The internet means unlimited copying. What we make of it depends on us

Comment to is the web too good for us on a BBC blog:

But the web was not really free in the beginning. While its structure was open for everyone and websites bloomed and blossomed by copying code and design from others, the content of sites stayed closed by copyright.

There were many thoughts of freedom in the original web, but the structure gave more freedom than the law, and the easy copying inside the new medium still didn't reach the slow legal body of our offline communities.

Online, though, laws were first ignored, then bent and finally used to create new rules within the laws themselves.

Thus came free software a quarter of a century ago, even before the web spread its basic property of cheap infinite copying into the mainstream society, when coders realized that the traditional copyright didn't fit their way of cooperating and curtailed their creative work. Free Software spread and became the base and foundation of todays internet infrastructure, with Apache webservers on GNU/Linux computers serving its content - unbeknown to most of its users.

And from the same spring came creative commons, about 20 years later, used by artists who realize that the traditional rules do more harm than good to them.

The new digital world began before the internet was started by making the copy an integral part of even looking at data, but it grew with the internet which pushed the effects of this new technology right into the face of our societies. And so the digital world which currently finds its most well known expression in the internet is an ownership breaker by design, and many battles were fought over this most beloved and most hated feature.

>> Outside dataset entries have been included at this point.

Relaxed crystal structures

Sc4Ga2O (I4/mmm), relaxed in r2SCAN+rVV10:
{"group": "I4/mmm", "cell": {"a": 4.194, "c": 14.576}, "sites": [["Sc", "4c", 0, 0.5, 0], ["Sc", "4e", 0, 0, 0.1686], ["Ga", "4e", 0, 0, 0.3624], ["O", "2a", 0, 0, 0]]}

Sc4Al2O (I4/mmm), relaxed in r2SCAN+rVV10:
{"group": "I4/mmm", "cell": {"a": 4.251, "c": 14.922}, "sites": [["Sc", "4c", 0, 0.5, 0], ["Sc", "4e", 0, 0, 0.1616], ["Al", "4e", 0, 0, 0.3613], ["O", "2a", 0, 0, 0]]}

Y4Al2O (I4/mmm), relaxed in r2SCAN+rVV10:
{"group": "I4/mmm", "cell": {"a": 4.573, "c": 16.008}, "sites": [["Y", "4c", 0, 0.5, 0], ["Y", "4e", 0, 0, 0.1695], ["Al", "4e", 0, 0, 0.364], ["O", "2a", 0, 0, 0]]}

Sc4In2O (I4/mmm), relaxed in r2SCAN+rVV10:
{"group": "I4/mmm", "cell": {"a": 4.316, "c": 15.215}, "sites": [["Sc", "4c", 0, 0.5, 0], ["Sc", "4e", 0, 0, 0.1611], ["In", "4e", 0, 0, 0.3587], ["O", "2a", 0, 0, 0]]}

Y4Ga2O (I4/mmm), relaxed in r2SCAN+rVV10:
{"group": "I4/mmm", "cell": {"a": 4.521, "c": 15.648}, "sites": [["Y", "4c", 0, 0.5, 0], ["Y", "4e", 0, 0, 0.1747], ["Ga", "4e", 0, 0, 0.3645], ["O", "2a", 0, 0, 0]]}

La4In2O (I4/mmm), relaxed in r2SCAN+rVV10:
{"group": "I4/mmm", "cell": {"a": 4.909, "c": 17.329}, "sites": [["La", "4c", 0, 0.5, 0], ["La", "4e", 0, 0, 0.1751], ["In", "4e", 0, 0, 0.3626], ["O", "2a", 0, 0, 0]]}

You can no longer control what people do with things you put into the internet, as long as you allow them to see them. Once they saw them, if even for a moment, they could have a copy. You can only use social rules to keep them from passing on their copies, or take over their computers.

Even while I write this comment, I don't do it on your website. I write it in a local copy of your website which is stored by my browser, and I could go on writing it long after your website disappeared, as long as my computer kept the copy.

The only way around this is to go back to the analog age, where showing doesn't equal handing out a copy, or to allow some entity complete control over our computers to enforce certain rules - and over our lives which more and more move towards the digital space.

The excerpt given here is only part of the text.